Your assignment
Copies of all lines containing the string "VASP" are needed from the data below.

Dataset items:
*** Block opens ***

Relaxed point defects in Zr3Ni3Sn3Cu (P3m1)

Each is one defect in a periodic cell, named by the atoms that it adds and removes. Nearby atoms may have rearranged, and its site needn't be the most stable one. Unless it was free, the lattice is the bulk crystal's, which may come from another functional.

One interstitial He atom (Cu3HeNi9Sn9Zr9), relaxed in r2SCAN with the lattice free:
31
Lattice="-6.5744 -3.7957 0 6.5744 -3.7957 0 0 0 10.7796" pbc="T T T"
Zr -2.178 -3.802 0.087
Zr 2.192 -3.781 0.087
Zr -0.011 -0.007 0.087
He -4.382 -2.53 0.949
Sn -0.031 -5.042 1.854
Sn 2.192 -1.302 1.854
Sn -2.158 -1.246 1.854
Ni -6.568 -3.792 2.694
Ni -2.196 -3.792 2.694
Ni 2.192 -3.801 2.694
Zr -2.191 -6.326 3.61
Zr -4.382 -2.53 3.621
Zr 0.001 -2.53 3.61
Sn -2.187 -3.798 5.32
Sn 2.192 -3.791 5.32
Sn -0.003 -0.002 5.32
Ni -2.191 -6.326 6.247
Ni -4.382 -2.53 6.223
Ni 0.001 -2.53 6.247
Zr -4.382 -5.055 7.08
Zr 0.006 -5.063 7.08
Zr -2.196 -1.268 7.08
Cu -2.173 -3.805 8.118
Cu 2.192 -3.775 8.118
Cu -0.016 -0.01 8.118
Sn -2.191 -6.326 9.043
Sn -4.382 -2.53 8.986
Sn 0.001 -2.53 9.043
Ni -4.382 -5.059 9.94
Ni 0.002 -5.061 9.94
Ni -2.192 -1.266 9.94
Relaxed surfaces of AuSn5As4 (I4/mmm)

Miller indices refer to the conventional cell with roughly a = 4.1 Å, c = 29.0 Å. A slab's termination, or an adsorbate's site, needn't be the most stable one. Unless it was free, the lattice is the bulk crystal's, which may come from another functional.

A (001) slab (4 As, 1 Au and 5 Sn atoms), relaxed in r2SCAN:
10
Lattice="4.0534 0 0 0 4.0534 0 0 0 25.7764" pbc="T T F"
As 2.027 2.027 7.133
Sn 0 0 7.277
Sn 2.027 2.027 9.922
As 0 0 10.016
Sn 0 0 12.888
Au 2.027 2.027 12.888
As 0 0 15.76
Sn 2.027 2.027 15.855
Sn 0 0 18.5
As 2.027 2.027 18.643

A (110) slab (16 As, 4 Au and 20 Sn atoms), relaxed in r2SCAN:
40
Lattice="5.7323 0 0 -2.8662 14.3842 0 0 0 22.8785" pbc="T T F"
As 2.866 2.92 6.849
As 0.001 11.464 6.849
As 0.002 5.742 7.027
As 2.864 8.642 7.027
Au 0 0 7.248
Sn 2.866 0 7.158
Sn -0.002 2.857 7.245
Sn 2.866 5.738 7.231
Sn 0 8.647 7.231
Sn 2.868 11.527 7.245
Sn 2.861 2.858 9.638
Sn 0.005 11.526 9.638
Sn -0.002 5.742 9.811
Sn 2.868 8.642 9.811
Au 2.866 0 9.941
As -0.008 2.913 9.959
As 2.866 5.716 9.977
As 0 8.668 9.977
As 2.875 11.471 9.959
Sn 0 0 10.098
Sn 2.866 0 12.78
Au 0 0 12.937
As 2.858 2.913 12.919
As 0 5.716 12.901
As 2.866 8.668 12.901
As 0.008 11.471 12.919
Sn 2.864 5.742 13.067
Sn 0.002 8.642 13.067
Sn -0.005 2.858 13.24
Sn 2.871 11.526 13.24
Au 2.866 0 15.63
Sn 2.865 2.857 15.633
Sn 0 5.738 15.647
Sn 2.866 8.647 15.647
Sn 0.002 11.527 15.633
Sn 0 0 15.72
As 2.868 5.742 15.852
As -0.002 8.642 15.852
As -0.001 2.92 16.029
As 2.867 11.464 16.029

A (112) slab (16 As, 4 Au and 20 Sn atoms), relaxed in r2SCAN:
40
Lattice="5.7323 0 0 0 14.6669 0 0 0 24.9593" pbc="T T F"
As 2.866 8.846 6.769
Sn 0 8.806 7.196
As 0 11.51 7.525
Sn 2.866 11.37 7.833
Au 2.866 14.193 8.336
Sn 0 14.269 8.358
As 0 2.459 8.582
Sn 2.866 2.291 8.884
As 2.866 5.145 9.171
Sn 2.866 8.036 9.374
Sn 0 5.122 9.545
As 0 8.028 9.828
Sn 0 10.855 10.255
As 2.866 10.702 10.477
Au 0 13.606 11.062
Sn 2.866 13.568 11.126
Sn 0 1.796 11.311
As 2.866 1.793 11.557
Sn 2.866 4.615 11.885
As 0 4.527 12.191
As 2.866 7.339 12.769
Sn 0 7.251 13.074
As 0 10.074 13.403
Sn 2.866 10.071 13.648
Sn 0 12.965 13.833
Au 2.866 12.928 13.897
As 0 1.165 14.483
Sn 2.866 1.011 14.704
As 2.866 3.838 15.131
Sn 2.866 6.745 15.415
Sn 0 3.83 15.586
As 0 6.721 15.788
Sn 0 9.575 16.075
As 2.866 9.407 16.378
Au 0 12.341 16.623
Sn 2.866 12.264 16.601
Sn 0 0.496 17.127
As 2.866 0.357 17.434
Sn 2.866 3.06 17.763
As 0 3.021 18.19
Relaxed structures: Y3ReB7

Biaxial strain was applied to Y3ReB7 in the (001) plane. Positive strain is tensile. The atoms and the rest of the lattice relaxed, so that the only stress is the imposed one.

Y3ReB7 (Cmcm), relaxed in PBEsol (VASP):
{"group": "Cmcm", "cell": {"a": 3.501, "b": 15.688, "c": 9.302}, "sites": [["B", "4c", 0, 0.4566, 0.75], ["B", "8f", 0, 0.2728, 0.0329], ["B", "8f", 0, 0.3678, 0.1504], ["B", "8f", 0, 0.4795, 0.095], ["Re", "4c", 0, 0.0529, 0.75], ["Y", "4c", 0, 0.2423, 0.75], ["Y", "8f", 0, 0.1053, 0.0597]]}

Y3ReB7 (Cmcm), -0.8% biaxial strain in the (001) plane, relaxed in PBEsol (VASP):
{"group": "Cmcm", "cell": {"a": 3.473, "b": 15.562, "c": 9.338}, "sites": [["B", "4c", 0, 0.4553, 0.75], ["B", "8f", 0, 0.2727, 0.0327], ["B", "8f", 0, 0.3673, 0.1505], ["B", "8f", 0, 0.4798, 0.0954], ["Re", "4c", 0, 0.0529, 0.75], ["Y", "4c", 0, 0.2436, 0.75], ["Y", "8f", 0, 0.1054, 0.0591]]}

Y3ReB7 (Cmcm), -1.6% biaxial strain in the (001) plane, relaxed in PBEsol (VASP):
{"group": "Cmcm", "cell": {"a": 3.445, "b": 15.437, "c": 9.375}, "sites": [["B", "4c", 0, 0.4541, 0.75], ["B", "8f", 0, 0.2726, 0.0325], ["B", "8f", 0, 0.3668, 0.1506], ["B", "8f", 0, 0.48, 0.0958], ["Re", "4c", 0, 0.0528, 0.75], ["Y", "4c", 0, 0.2448, 0.75], ["Y", "8f", 0, 0.1055, 0.0585]]}

Y3ReB7 (Cmcm), -2.4% biaxial strain in the (001) plane, relaxed in PBEsol (VASP):
{"group": "Cmcm", "cell": {"a": 3.417, "b": 15.311, "c": 9.416}, "sites": [["B", "4c", 0, 0.4528, 0.75], ["B", "8f", 0, 0.2725, 0.0323], ["B", "8f", 0, 0.3663, 0.1506], ["B", "8f", 0, 0.4802, 0.0962], ["Re", "4c", 0, 0.0528, 0.75], ["Y", "4c", 0, 0.246, 0.75], ["Y", "8f", 0, 0.1056, 0.0578]]}

Y3ReB7 (Cmcm), -2.4% biaxial strain in the (001) plane, other dimensions held, relaxed in PBEsol (VASP):
{"group": "Cmcm", "cell": {"a": 3.417, "b": 15.311, "c": 9.302}, "sites": [["B", "4c", 0, 0.4532, 0.75], ["B", "8f", 0, 0.2726, 0.0322], ["B", "8f", 0, 0.3664, 0.1504], ["B", "8f", 0, 0.4802, 0.0952], ["Re", "4c", 0, 0.0528, 0.75], ["Y", "4c", 0, 0.2457, 0.75], ["Y", "8f", 0, 0.1058, 0.0588]]}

*** Block closes ***

Response box
Y3ReB7 (Cmcm), relaxed in PBEsol (VASP):
Y3ReB7 (Cmcm), -0.8% biaxial strain in the (001) plane, relaxed in PBEsol (VASP):
Y3ReB7 (Cmcm), -1.6% biaxial strain in the (001) plane, relaxed in PBEsol (VASP):
Y3ReB7 (Cmcm), -2.4% biaxial strain in the (001) plane, relaxed in PBEsol (VASP):
Y3ReB7 (Cmcm), -2.4% biaxial strain in the (001) plane, other dimensions held, relaxed in PBEsol (VASP):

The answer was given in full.